> [Try it] Once the line containing "PBE0 gives Ge3Si5" has been copied, stop; copy every line before it exactly, beginning with the first line of the material below.

> [Source material]

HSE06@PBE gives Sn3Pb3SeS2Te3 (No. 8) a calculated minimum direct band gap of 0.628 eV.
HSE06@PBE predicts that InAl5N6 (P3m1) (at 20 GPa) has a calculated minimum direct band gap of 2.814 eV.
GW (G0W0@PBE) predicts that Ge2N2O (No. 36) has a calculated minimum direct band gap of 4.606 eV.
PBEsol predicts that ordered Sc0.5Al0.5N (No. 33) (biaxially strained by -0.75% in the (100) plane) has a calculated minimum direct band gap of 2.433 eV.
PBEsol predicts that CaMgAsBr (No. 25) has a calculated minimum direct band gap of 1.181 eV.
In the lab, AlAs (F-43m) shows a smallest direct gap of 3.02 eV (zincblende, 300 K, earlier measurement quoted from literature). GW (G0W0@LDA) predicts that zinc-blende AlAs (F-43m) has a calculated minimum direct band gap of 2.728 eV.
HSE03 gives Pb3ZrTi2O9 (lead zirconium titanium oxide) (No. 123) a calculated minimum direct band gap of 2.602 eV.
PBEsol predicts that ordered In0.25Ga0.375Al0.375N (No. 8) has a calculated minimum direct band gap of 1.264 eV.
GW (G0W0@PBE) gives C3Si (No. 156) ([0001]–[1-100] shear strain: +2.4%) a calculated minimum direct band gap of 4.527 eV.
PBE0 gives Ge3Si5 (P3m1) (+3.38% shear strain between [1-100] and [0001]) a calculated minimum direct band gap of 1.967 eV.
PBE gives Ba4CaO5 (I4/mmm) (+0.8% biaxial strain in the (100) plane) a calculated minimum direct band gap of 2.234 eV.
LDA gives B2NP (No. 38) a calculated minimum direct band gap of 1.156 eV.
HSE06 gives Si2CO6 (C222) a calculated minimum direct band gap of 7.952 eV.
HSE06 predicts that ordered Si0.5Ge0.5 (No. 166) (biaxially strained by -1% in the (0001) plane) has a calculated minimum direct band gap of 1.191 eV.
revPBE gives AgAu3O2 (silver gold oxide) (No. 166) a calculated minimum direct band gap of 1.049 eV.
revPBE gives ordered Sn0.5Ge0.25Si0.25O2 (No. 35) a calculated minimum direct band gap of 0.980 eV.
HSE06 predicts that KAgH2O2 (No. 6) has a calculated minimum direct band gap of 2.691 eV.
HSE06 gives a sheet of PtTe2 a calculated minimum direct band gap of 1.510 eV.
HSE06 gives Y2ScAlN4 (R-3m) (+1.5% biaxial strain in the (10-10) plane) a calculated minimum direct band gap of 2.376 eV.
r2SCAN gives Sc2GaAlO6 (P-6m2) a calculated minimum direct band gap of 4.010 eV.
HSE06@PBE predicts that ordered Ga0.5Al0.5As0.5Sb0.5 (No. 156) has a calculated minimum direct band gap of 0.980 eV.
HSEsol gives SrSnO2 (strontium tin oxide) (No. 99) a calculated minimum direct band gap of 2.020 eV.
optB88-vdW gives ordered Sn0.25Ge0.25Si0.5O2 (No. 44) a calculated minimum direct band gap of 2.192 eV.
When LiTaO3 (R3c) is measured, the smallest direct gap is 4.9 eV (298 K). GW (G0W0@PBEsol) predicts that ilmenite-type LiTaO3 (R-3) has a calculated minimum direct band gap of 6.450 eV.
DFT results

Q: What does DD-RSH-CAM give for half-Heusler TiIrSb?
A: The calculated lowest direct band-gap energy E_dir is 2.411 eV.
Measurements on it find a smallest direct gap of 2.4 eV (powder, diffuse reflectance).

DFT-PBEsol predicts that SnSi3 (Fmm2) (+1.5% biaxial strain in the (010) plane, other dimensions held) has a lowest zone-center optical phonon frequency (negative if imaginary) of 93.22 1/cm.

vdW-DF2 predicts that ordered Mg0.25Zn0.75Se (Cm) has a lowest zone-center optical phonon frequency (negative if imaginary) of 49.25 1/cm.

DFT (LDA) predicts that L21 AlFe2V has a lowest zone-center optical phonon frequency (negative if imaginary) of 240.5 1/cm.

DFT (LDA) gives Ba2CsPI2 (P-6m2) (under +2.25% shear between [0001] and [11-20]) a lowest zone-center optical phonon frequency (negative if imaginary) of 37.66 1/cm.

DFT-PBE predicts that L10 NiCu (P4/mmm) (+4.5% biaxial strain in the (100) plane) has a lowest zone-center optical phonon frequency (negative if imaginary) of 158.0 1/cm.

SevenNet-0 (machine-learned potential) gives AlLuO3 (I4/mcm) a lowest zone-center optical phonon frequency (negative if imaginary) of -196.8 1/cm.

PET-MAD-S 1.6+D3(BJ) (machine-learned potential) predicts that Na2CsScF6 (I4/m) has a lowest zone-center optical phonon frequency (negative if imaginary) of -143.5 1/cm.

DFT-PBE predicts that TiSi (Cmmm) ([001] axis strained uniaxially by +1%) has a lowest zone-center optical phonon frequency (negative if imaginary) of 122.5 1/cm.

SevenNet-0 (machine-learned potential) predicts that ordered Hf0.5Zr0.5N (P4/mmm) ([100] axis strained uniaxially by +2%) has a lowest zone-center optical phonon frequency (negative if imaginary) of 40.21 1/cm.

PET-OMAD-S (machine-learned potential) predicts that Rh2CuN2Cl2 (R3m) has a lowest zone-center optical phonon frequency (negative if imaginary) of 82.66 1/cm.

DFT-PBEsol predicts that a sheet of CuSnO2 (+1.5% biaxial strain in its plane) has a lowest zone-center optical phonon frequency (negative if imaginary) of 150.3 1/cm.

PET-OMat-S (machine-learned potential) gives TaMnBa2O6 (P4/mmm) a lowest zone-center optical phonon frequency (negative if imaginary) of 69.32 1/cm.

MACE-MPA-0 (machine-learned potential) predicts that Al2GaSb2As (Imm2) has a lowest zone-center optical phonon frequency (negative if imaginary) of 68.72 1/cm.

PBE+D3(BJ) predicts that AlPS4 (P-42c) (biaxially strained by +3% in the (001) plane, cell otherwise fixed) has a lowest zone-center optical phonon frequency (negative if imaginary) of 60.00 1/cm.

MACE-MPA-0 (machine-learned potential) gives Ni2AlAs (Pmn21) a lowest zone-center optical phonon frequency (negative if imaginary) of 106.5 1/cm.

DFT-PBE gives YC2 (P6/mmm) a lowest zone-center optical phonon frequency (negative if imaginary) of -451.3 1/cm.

> [The answer]
HSE06@PBE gives Sn3Pb3SeS2Te3 (No. 8) a calculated minimum direct band gap of 0.628 eV.
HSE06@PBE predicts that InAl5N6 (P3m1) (at 20 GPa) has a calculated minimum direct band gap of 2.814 eV.
GW (G0W0@PBE) predicts that Ge2N2O (No. 36) has a calculated minimum direct band gap of 4.606 eV.
PBEsol predicts that ordered Sc0.5Al0.5N (No. 33) (biaxially strained by -0.75% in the (100) plane) has a calculated minimum direct band gap of 2.433 eV.
PBEsol predicts that CaMgAsBr (No. 25) has a calculated minimum direct band gap of 1.181 eV.
In the lab, AlAs (F-43m) shows a smallest direct gap of 3.02 eV (zincblende, 300 K, earlier measurement quoted from literature). GW (G0W0@LDA) predicts that zinc-blende AlAs (F-43m) has a calculated minimum direct band gap of 2.728 eV.
HSE03 gives Pb3ZrTi2O9 (lead zirconium titanium oxide) (No. 123) a calculated minimum direct band gap of 2.602 eV.
PBEsol predicts that ordered In0.25Ga0.375Al0.375N (No. 8) has a calculated minimum direct band gap of 1.264 eV.
GW (G0W0@PBE) gives C3Si (No. 156) ([0001]–[1-100] shear strain: +2.4%) a calculated minimum direct band gap of 4.527 eV.
PBE0 gives Ge3Si5 (P3m1) (+3.38% shear strain between [1-100] and [0001]) a calculated minimum direct band gap of 1.967 eV.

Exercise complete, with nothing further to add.